In this instance, before you get to the front, it would be wise to determine the pros and cons of speaking — and if it’s the right time.

  • When it doesn’t meet the company’s objectives.

The fact that a topic is of personal interest doesn’t mean you should engage on behalf of the company. I once saw a cringeworthy video of a clearly inexperienced country manager of a big multinational, standing by his company’s logo, congratulating a celebrity friend who hit one million followers on social media — true story.

What people do in their own time and capacity is largely their business, but what an executive says on behalf of the company should have a clear objective.

  • When the company is legally required not to comment.

OK, I guess this one is obvious. For example, it’s important not to speak when a matter is in court or if it’s a company’s “quiet period” — the four weeks prior to the close of the business quarter when company executives are forbidden to speak to the public about the business in order to avoid giving details that would amount to insider information. Also, this rule applies when a company is issuing an initial public offering (IPO).

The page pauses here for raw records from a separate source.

Estimates, from a fitted model

For each compound: ML-estimated band-gap energy [eV]; ML-estimated melting point [kelvin]
Gd2Ba2O5 | 4.69, 2200
Ta2Tl3CuSe3F15 | 2.29, 730
Al0.9In0.1P | 2.46, 2000
Ca2Sb2Te3O2 (P2_1/c) | 1.08, 1100
Ni(SrN)2 | 1.13, 1600
Lu5InO9 | 4.77, 2500
K2Al3CuSe6 | 2.58, 1100
In0.96AgSn0.04O2 | 2.91, 1600
Be0.1Mg0.9S4Se | 2.40, 670
Ba4Ga0.6In0.4AgSe6 | 2.23, 1500
Pb0.84Sr0.16Se | 0.63, 1300
Cs2GeI4.8F1.2 | 1.45, 630
Ba0.94K0.06SnO3 (Pm-3m) | 3.34, 2100
KZn2Bi3O7 | 2.76, 1200
Mg2Ga2S3O2 | 3.83, 1500
Li3SrTiN3 | 2.59, 1400
beryllium arsenide | 1.33, 1800
Mg3As1.96P0.04 | 1.85, 1600
AsAgS3 | 2.04, 660
YTaO2F (Imma) | 0.93, 2000
PdSe12 | 1.43, 540
KBaMnPS5 | 2.83, 1200
Cs2H22SnBr6C16F2 | 3.22, 420
GaAgSnSe4 | 1.57, 1000
In1.19La2.81Ti3O12 | 3.60, 1900
CaPAuO5 (P3_121) | 2.78, 1300
Mn2TaPO7 (Cm) | 3.60, 1600
Gd3In2Al3O12 (Ia-3d) | 5.03, 2200
AlP2 (Pa-3) | 1.43, 1400
Ge0.56TeIn0.44 | 0.61, 790
KZn2AlCl2O3 | 6.08, 1200
H9MnRb2 | 3.54, 570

Machine-learning estimates for possibly hypothetical materials.

At the ML-r2SCAN meta-GGA level, the AuZr/a-HfO2 interface (remark: a learned potential made the glass) shows an unrelaxed interfacial separation energy per unit area of 3.03 J/m^2.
# Surrogate-model predictions for known or invented materials (not first-principles results)

ML-r2SCAN+rVV10 with HSE06 band edges run on Pm-3m Ti3AlC(100) on Fm-3m MgSe(100) (remark: this method failed a lab check) finished: n-type SBH = 0.13 eV
ML-r2SCAN with HSE06 band edges run on rhombohedral SmOF, Se_F defect, growth conditions most conducive to defect formation (remark: further charges may be stable) finished: formation energy ΔEf with the Fermi level at the center of the bandgap = 3.06 eV
ML-r2SCAN+rVV10 run on Al5In3Sn3CO13 in P4/nmm finished: estimated band gap Eg = 1.46 eV
ML-DFT-HSE06 run on cubic SrZn₄Te₅ in P2₁3 finished: estimated band gap Eg = 2.12 eV
ML-DFT-r2SCAN run on trigonal K₃As₅O₁₄ in P31m (remark: without LO-TO splitting) finished: top zone-centre optical mode = 947 cm⁻¹
ML-r2SCAN+rVV10 run on interface between Al (001) and Y₂Si₂O₇ (110) (thortveitite type) (remark: this method failed a lab check) finished: work of separation W_sep = 0.85 J m⁻²
ML-r2SCAN+rVV10 run on monoclinic Y₂Co₂Ga₃ in C2/m finished: bulk elastic modulus = 97 GPa
ML-r2SCAN+rVV10 run on SmOF2 in P-1, (101) surface (remark: 4f levels left out) finished: IP = 6.37 eV
ML-r2SCAN+rVV10 run on monoclinic Cs₆Li₃BAs₂₂ in Cm finished: hole effective mass = 2.64 m₀
ML-DFT-r2SCAN run on rhombohedral Hf₂Sc₂AlGaPt₂ in R3̄m finished: estimated band gap Eg = 0.00 eV
ML-DFT-HSE06 run on trigonal TiS₂ in P3̄m1, Hᵢ defect (remark: further charges may be stable) finished: (+/0) donor level above the valence band = 0.62 eV
ML-r2SCAN+rVV10 run on P4/nmm HfSiS(001) on P63mc BeO(10-10) (remark: this method failed a lab check) finished: work of separation W_sep = 0.38 J m⁻²
ML-r2SCAN+U run on monoclinic NiGa₂TeO₆ in C2/c, T = 300 K finished: κL (isotopically pure) = 7.9 W/m-K
ML-DFT-HSE06 run on monoclinic Y₄Sc₂Ge₆O₂₁ in Cc, vanadium atom occupying a Ge lattice site (remark: further charges may be stable) finished: (+/0) donor level above the valence band = 3.02 eV
ML-r2SCAN+rVV10 run on amorphous silicon aluminum oxynitride (Si₀.₅₂Al₀.₄₈O₀.₇₃₈N₀.₆₈₁) (remark: a learned potential made the glass) finished: Young's modulus = 180 GPa
ML-DFT-r2SCAN run on tetragonal Nb₆Os₈ClF(112) surface in I4̄ finished: γ_surf = 1.98 J m⁻²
Learned estimates of DFT results for real and hypothetical materials (not calculations).

Al2 Co1 Ga8 (space group C2/m)
functional: ML-r²SCAN
electronic DOS at the Fermi energy: 0.302 per eV per atom

Pd9 Rh3 Sc4 (space group P$\bar{6}$m2)
functional: ML-r²SCAN
electronic DOS at the Fermi energy: 0.619 per eV per atom

Ag8 Al3 In2 (space group C2/m)
functional: ML-r²SCAN
electronic DOS at the Fermi energy: 0.267 per eV per atom

NiAuBi4 (space group P21/c)
functional: ML-r2SCAN+rVV10
electronic DOS at the Fermi energy: 0.501 per eV per atom

BaRhS (space group P213)
functional: ML-r2SCAN+rVV10
electronic DOS at the Fermi energy: 0.378 per eV per atom

Fe1 Gd3 Pd3 Pt9 Zr2 (space group Pm)
functional: ML-r²SCAN
electronic DOS at the Fermi energy: 0.373 per eV per atom

N1 Pd1 Te4 (space group P2/m)
functional: ML-r2SCAN+rVV10
electronic DOS at the Fermi energy: 0.430 per eV per atom

Ca2Ce2U5FeO18 (space group I-4m2)
functional: ML-r2SCAN+U
electronic DOS at the Fermi energy: 0.567 per eV per atom

YAlZn (space group P-62m)
functional: ML-r²SCAN
electronic DOS at the Fermi energy: 0.217 per eV per atom

SrCuPd2 (space group Pnma)
functional: ML-r²SCAN
electronic DOS at the Fermi energy: 0.291 per eV per atom

Ca3 Pt2 (space group P$\bar{3}$m1)
functional: ML-r²SCAN
electronic DOS at the Fermi energy: 0.364 per eV per atom

N6 O2 Sc4 Ta1 Ti3 (space group I4/m)
functional: ML-r²SCAN
electronic DOS at the Fermi energy: 0.334 per eV per atom

Au2 Ge2 Ho1 (space group P4/nmm)
functional: ML-r²SCAN
electronic DOS at the Fermi energy: 0.298 per eV per atom

CaSi7 (space group Fm-3m)
functional: ML-r²SCAN
electronic DOS at the Fermi energy: 0.211 per eV per atom

Pd5PtAl6 (space group Pmm2)
functional: ML-r²SCAN
electronic DOS at the Fermi energy: 0.297 per eV per atom

Dy1 P3 Rh4 V1 (space group P1)
functional: ML-r²SCAN
electronic DOS at the Fermi energy: 0.342 per eV per atom

Ge1 Ni1 Tb1 (space group Pnma)
functional: ML-r²SCAN
electronic DOS at the Fermi energy: 0.579 per eV per atom

Al9 Au2 Ho3 (space group Immm)
functional: ML-r²SCAN
electronic DOS at the Fermi energy: 0.258 per eV per atom

Ca1 Cu3 Ge2 (space group C2/m)
functional: ML-r²SCAN
electronic DOS at the Fermi energy: 0.354 per eV per atom

Al8 Au2 Cr1 Cu1 (space group P2/m)
functional: ML-r²SCAN
electronic DOS at the Fermi energy: 0.290 per eV per atom

Ga1 Mo1 Ni2 Re2 Si2 (space group P$\bar{4}$m2)
functional: ML-r²SCAN
electronic DOS at the Fermi energy: 0.520 per eV per atom

Ag1 La1 Y2 (space group P4/mmm)
functional: ML-r²SCAN
electronic DOS at the Fermi energy: 0.97 per eV per atom

Al5 Co1 Mn4 (space group P4/mmm)
functional: ML-r²SCAN
electronic DOS at the Fermi energy: 0.391 per eV per atom

Co1 Fe3 Sb8 (space group P6$_3$/mmc)
functional: ML-r²SCAN
electronic DOS at the Fermi energy: 0.289 per eV per atom

MnTe7 (space group I4/mmm)
functional: ML-r²SCAN
electronic DOS at the Fermi energy: 0.363 per eV per atom

Bi1 Nb2 Rh10 Sc1 Sr1 (space group P4/mmm)
functional: ML-r²SCAN
electronic DOS at the Fermi energy: 0.619 per eV per atom

Ge1 Mn6 S10 Se1 (space group C2/m)
functional: ML-r2SCAN+rVV10
electronic DOS at the Fermi energy: 0.266 per eV per atom

La1 Sn6 Ta6 (space group P6/mmm)
functional: ML-r²SCAN
electronic DOS at the Fermi energy: 0.217 per eV per atom

Ca5 Rh4 Ru1 (space group P4/mmm)
functional: ML-r²SCAN
electronic DOS at the Fermi energy: 0.576 per eV per atom

Ag1 Ga6 Sn2 (space group C2/m)
functional: ML-r²SCAN
electronic DOS at the Fermi energy: 0.340 per eV per atom

Ag1 Se4 Te2 (space group Imm2)
functional: ML-r2SCAN+rVV10
electronic DOS at the Fermi energy: 0.330 per eV per atom

Ir1 Li4 Ru5 (space group C2/m)
functional: ML-r²SCAN
electronic DOS at the Fermi energy: 0.553 per eV per atom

1. Xe (110) (Fm-3m) grown on ZnPtF6 (01-12) (R-3): ML-r2SCAN+rVV10 interface dipole -0.46 eV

Cu₃O₈S₂Se₃Si₂ (space group P1̄)
functional: ML-r2SCAN
mean linear thermal expansion at 300 K: 12.5 ppm/K

Al₂O₅Ti (space group Cmcm)
functional: ML-r2SCAN
mean linear thermal expansion at 300 K: 6.8 ppm/K

ScGe7N12 (space group Pm)
functional: ML-r2SCAN, quasi-harmonic to first order
mean linear thermal expansion at 300 K by r2SCAN: 3.3 10⁻⁶/K

Ba₁₆O₃₂Sn₇Zr (space group C2/m)
functional: ML-r2SCAN, quasi-harmonic to first order
mean linear thermal expansion at 300 K by r2SCAN: 10.0 10⁻⁶/K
Crystal; Symmetry; System; Method; Remark; Result
MgO(001) (rock salt type) with an Y(0001) overlayer; -; -; ML-r2SCAN+rVV10 with HSE06 band edges; -; Schottky barrier height for electrons 1.97 eV
amorphous Al₂O₃/HfZr interface, with 7 interfacial O atoms per nm²; -; -; ML-DFT (r2SCAN); "a learned potential made the glass; this method failed a lab check"; metal gate effective work function 3.49 eV
β-AlGaO3/β-Al1.5In0.25Ga0.25O3 on β-Al0.5Ga1.5O3(001); -; -; an ML model of a dielectric-dependent hybrid with spin–orbit coupling; this method failed a lab check; VBM of β-AlGaO₃ relative to β-Al₁.₅In₀.₂₅Ga₀.₂₅O₃ 0.15 eV
CsNa₃PbO₄; P-1, No. 2; -; ML-DFT (r2SCAN); -; conduction-band effective mass 0.48 m_0
melt-quenched amorphous W₁₁Ge₃₃Sb₃₆S₂₀; -; -; ML-r2SCAN+rVV10; a learned potential made the glass; Young's modulus (Y) 46.8 GPa
KBa₃SbTe₂; Cc, No. 9; -; ML-r2SCAN+rVV10; -; static dielectric constant 13.6
Yb₃Ge₅/AlN(000-1); -; -; ML-DFT (r2SCAN); -; interface energy per unit area 1.93 J/m^2
LaGa₃SnP; Cmcm, No. 63; -; ML-DFT (r2SCAN); -; formation energy -0.50 eV/atom
Zn₃Ag₂Fe₄(001); P-1, No. 2; -; ML-RPBE; -; E_ad of S using RPBE -0.78 eV
Zn₂I₅Cl; Cm, No. 8; -; ML-hybrid DFT (HSE06); -; predicted band-gap energy 2.45 eV
CdGaAsSe(11-20); R3m, No. 160; from the bulk band edges; ML-DFT (r2SCAN); -; ionization potential (IP) 5.37 eV
melt-quenched amorphous (P₂O₅)₀.₄₅(SiO₂)₀.₄₅(Na₂O)₀.₁₀₁; -; -; ML-r2SCAN+rVV10; a learned potential made the glass; ρ 2.44 g/cm³
amorphous Al45P42Ga13 oxide; -; -; ML-r2SCAN with HSE06's shift; "a learned potential made the glass; this method failed a lab check"; predicted E_g (Tauc) 6.10 eV
Ag₈Hg₃Ge₄WO₁₆; I4/mmm, No. 139; -; ML-hybrid DFT (HSE06); -; predicted band-gap energy 0.08 eV
Cd₃ZnO₄; P-43m, No. 215; -; ML-HSEsol; -; ε_inf 4.82
Y₉Sc₄Bi₃Se₂₄; P2₁/m, No. 11; at 300 K; ML-DFT (r2SCAN); -; isotopically pure lattice thermal conductivity 1.09 W m⁻¹ K⁻¹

A fitted model's guesses (not simulated directly):

We ran ML-r²SCAN on SrPdCaSi$_2$ [I-4m2, tetragonal] and found that its colour CIELAB (L*) is 71.2.
When RhKZnGa [F-43m, cubic] is calculated with ML-r²SCAN, the colour CIELAB (L*) is 76.8.
When Ga8In [I4/mmm] is calculated with ML-r²SCAN, the colour CIELAB (L*) is 96.4.
When AuBiSb [P2$_1$3, cubic] is calculated with ML-r²SCAN, the colour CIELAB (L*) is 85.2.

LaTiSbS6 [Pmc2_1, #26] | ML-r2SCAN meta-GGA | vibrational free energy at 298 K: -11 meV atom⁻¹
CuTl2Se3 [P-3m1, #164] | ML-r2SCAN meta-GGA | vibrational free energy at 298 K: -71 meV atom⁻¹
NaLi3Be4As4 [R3c, #161] | ML-r2SCAN meta-GGA | vibrational free energy at 298 K: 23 meV atom⁻¹
K2ThS3 [C2/m, #12] | ML-r²SCAN+rVV10 | vibrational free energy at 298 K: -26 meV atom⁻¹
Ce3FeAlS7 [P6_3, #173] | ML-r2SCAN meta-GGA | vibrational free energy at 298 K: -13 meV atom⁻¹
SrAg(SeO4)2 [P-1] | ML-r2SCAN meta-GGA | vibrational free energy at 298 K: 31 meV atom⁻¹
Be3Zn3InAgS8 [Pna2_1, #33] | ML-r²SCAN+rVV10 | vibrational free energy at 298 K: 11 meV atom⁻¹
LaPtSn [P6_3mc, #186] | ML-r2SCAN meta-GGA | vibrational free energy at 298 K: -66 meV atom⁻¹
La3LiGeSe7 [P6_3, #173] | ML-r²SCAN+rVV10 | vibrational free energy at 298 K: -35 meV atom⁻¹
Mn2SiS6 [C2/m] | ML-r²SCAN+rVV10 | vibrational free energy at 298 K: 19 meV atom⁻¹
Ba4SeO3 [Cm, #8] | ML-r²SCAN+rVV10 | vibrational free energy at 298 K: -35 meV atom⁻¹
Na2C2O4 [P21/c] | ML-r2SCAN meta-GGA | vibrational free energy at 298 K: 70 meV atom⁻¹
Co3Ga4 [Amm2, #38] | ML-r2SCAN meta-GGA | vibrational free energy at 298 K: -14 meV atom⁻¹
Dy2Co(SO4)2(TeO3)2 [P-1] | ML-r²SCAN+U | vibrational free energy at 298 K: 49 meV atom⁻¹
V2Te3 [C2/m, #12] | ML-r²SCAN+rVV10 | vibrational free energy at 298 K: -39 meV atom⁻¹
Zn4MnSe5 [Cm] | ML-r²SCAN+rVV10 | vibrational free energy at 298 K: -31 meV atom⁻¹
Bi3ScO6 [Cmc2_1, #36] | ML-r2SCAN meta-GGA | vibrational free energy at 298 K: 6 meV atom⁻¹
AgCuCdSnS4 [I-4, #82] | ML-r2SCAN meta-GGA | vibrational free energy at 298 K: -28 meV atom⁻¹
KNdTe4 [P4/nbm, #125] | ML-r²SCAN+rVV10 | vibrational free energy at 298 K: -65 meV atom⁻¹
CsHo(SiO3)2 [C2/c, #15] | ML-r2SCAN meta-GGA | vibrational free energy at 298 K: 51 meV atom⁻¹
NiSrS2 [Pnma] | ML-r²SCAN+rVV10 | vibrational free energy at 298 K: -14 meV atom⁻¹
MgMnCo4Se8 [R3m] | ML-r²SCAN+rVV10 | vibrational free energy at 298 K: -11 meV atom⁻¹
β-strontium monouranate | ML-r2SCAN meta-GGA | vibrational free energy at 298 K: 16 meV atom⁻¹
Sr2AlInSe5 [Cmc2_1, #36] | ML-r²SCAN+rVV10 | vibrational free energy at 298 K: -40 meV atom⁻¹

Estimates, from a fitted model

For each compound: ML-estimated resistivity [μΩ·cm]; ML-estimated thermal conductivity [W/mK]; ML-estimated modulus of elasticity [GPa]
CuEuOP, 340, 2.86, 111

Learned estimates of DFT results for known or invented materials:

Compound & Symmetry & Case & Theory & Remark & Result \\
\hline
V$_3$Ge(110) [Pm-3n]/BN(0001) [P6$_3$/mmc] stack & - & - & ML-r²SCAN+rVV10 with HSE06 band edges & this method failed a lab check & barrier height Φ$_{Bn}$ 1.94 eV \\
Ba$_3$Zn$_3$Al(110) slab & C2/m, monoclinic & - & ML-r2SCAN & - & vacuum work function 2.15 eV \\
HClO$_3$(001) slab & P2$_1$2$_1$2$_1$, orthorhombic & from the bulk band edges & ML-HSE06 & - & E$_{vac}$ − E$_{VBM}$ 9.60 eV \\
Pt$_7$Se$_4$(001) slab & P2$_1$2$_1$2, orthorhombic & - & an ML model of the study of adsorption in HSE06 (starting from r²SCAN's structures) & - & energy of adsorption of CH$_3$ from the Heyd–Scuseria–Ernzerhof (HSE06) functional 0.64 eV \\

{"compound": "SrCe2Al6Ag6Sn6", "space_group": "Cmmm", "method": "ML-r²SCAN", "compression modulus [GPa]": 72}
{"compound": "interface of BaHf0.75Ti0.25O3 with calcium stannate grown on Ba0.5Pb0.5TiO3(001)", "method": "an ML model of a dielectric-dependent hybrid + SOC", "remark": "this method failed a lab check", "valence band discontinuity ΔEv (positive if higher in BaHf0.75Ti0.25O3) [eV]": 0.54}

amorphous B52Ni27Zr21 oxide
functional: ML-r2SCAN+rVV10
remark: a learned potential made the glass
formation energy: -2.63 eV/atom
Properties predicted by machine learning for real and hypothetical materials (not simulated directly).

## amorphous SiO2–HfO2 dielectric stack whose Gd–Na–O interlayer contains 10.9×10¹⁴ cations per square centimetre (50% Gd and 50% Na)
ML-r²SCAN results
remark: a learned potential made the glass; this method failed a lab check; the HfO2 is largely crystalline
threshold shift: -1.101 V

## LaAl0.5Lu0.5O3/KTaO3 heterostructure on a (001) PbSnO3 substrate
an ML model of a dielectric-dependent hybrid+SOC results
remark: this method failed a lab check
electron barrier from the first layer into the second: -2.95 eV

## tetragonal Li5PS (102) (#123)
ML-r2SCAN+rVV10 results
surface energy: 0.63 J/m²

## Y3Au2 contact on 6H-SiC (0001)
ML-r2SCAN with HSE06 band edges results
remark: this method failed a lab check
electron barrier: 0.95 eV

## cubic InAl3As4 (#215), vacancy on the As sublattice (V(As))
ML-HSE06 results
remark: further charges may be stable
transition level above valence band (0/-1): 1.31 eV

## SrMnIr8Pd4 (I4)
ML-r²SCAN results
energy of formation: -0.11 eV per atom

## Na6WO4(O2)2 (Fd-3m), Co on O's site
ML-DD-RSH-CAM results
remark: further charges may be stable
transition level above valence band (+1/0): 3.77 eV

## monoclinic AgSc(TeO4)2 (#12)
ML-GW (G0W0 from r2SCAN) results
estimated band gap: 2.58 eV

## amorphous As94Ta6 oxide
ML-r²SCAN results
remark: a learned potential made the glass
formation energy: -1.85 eV/atom

## amorphous As68Sc28Ta4 oxynitride with 37% N
ML-HSE06 results
remark: a learned potential made the glass
estimated gap with tail states: 3.41 eV

## monoclinic Na2LiInP2 (#4), T/K = 300
ML-r2SCAN+rVV10 results
isotopically pure lattice thermal conductivity: 1.91 W/(m K)

## triclinic Bi8In7AlO24 (#1)
ML-optB86b-vdW results
energy of formation: -1.59 eV per atom

## triclinic C4H7N8NaO3 (001) (#2), from the bulk band edges
ML-HSE06 results
ionization potential: 7.20 eV

## tetragonal Zn3BeS4 (#121), Zn(i) diffusion, ion charge: 2, path: the easiest
ML-HSE06 on a learned potential's paths results
migration barrier: 0.63 eV

## LiZnN (110) (F-43m)/TiO2 (101) (I41/amd)
ML-r2SCAN+rVV10 with HSE06 band edges results
valence offset (film less substrate): 2.70 eV

## Ho2AlGe2 (Immm)
ML-r2SCAN, quasi-harmonic to first order results
mean linear thermal expansion at 300 K by r2SCAN: 12.0 10⁻⁶/K

## orthorhombic CsNb4Br11 (#51), H in an interstitial position (H(i))
ML-r2SCAN+rVV10 with HSE06 band edges results
remark: further charges may be stable
transition level above valence band (+1/0): 0.35 eV

## monolayer PtS2 on Ru(0001)
ML-r2SCAN+rVV10 results
unrelaxed work of separation: 2.04 J/m²

## trigonal RbNaAgSb (#164)
ML-r2SCAN+rVV10 results
bulk modulus: 22.1 GPa

## rhombohedral YCo2RuGa4 (#166)
ML-r2SCAN+rVV10 results
plasma frequency: 2.92 eV

## Hg0.1875Zn0.75Cd0.0625Te/CdS0.5625Se0.4375 heterostructure on a (001) GaSb substrate
ML-HSE06+SOC results
remark: this method failed a lab check
electron barrier from the first layer into the second: -0.84 eV

## tetragonal Rb2SrZrF8 (#82)
ML-r²SCAN results
hole mass: 23.6 m_e

## triclinic ScVCu3Ag2BiO10 (#2), T/K = 300
ML-r²SCAN results
isotopically pure lattice thermal conductivity: 1.65 W/(m K)

## largely disordered Tl3Ni on amorphous HfO2
ML-r²SCAN results
remark: a learned potential made the glass
unrelaxed work of separation: 0.43 J/m²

  • When asked about a competing company.

Commenting on a competitor’s business operations is, at best, tacky, but it could move into the realm of potential legal action if the comment is negative. You are not an authority on another company’s actions.

Except when it involves a significant social issue, my advice is to keep your comments to yourself.

  • When it involves religion and politics.

I’m all for companies taking a stand on an issue, but endorsing a political candidate’s ideology or saying something negative about a religion is hardly ever appropriate. Steer clear.

  • When it’s more important to respect a person’s privacy and/or dignity.

This comes up often in an internal employee communication context, but it sometimes occurs in external communications, too: For example, when an employee is dismissed or leaves a company under unpleasant circumstances.

Remember the old saying: “If you can’t say something nice, don’t say anything at all!”

Reputation is built on people’s perceptions. You can influence or shape a company’s reputation by creating positive perceptions about the company. Saying the right thing in the right place at the right time always helps. Not saying the wrong thing is even more helpful. And sometimes, not speaking at all can make a world of difference.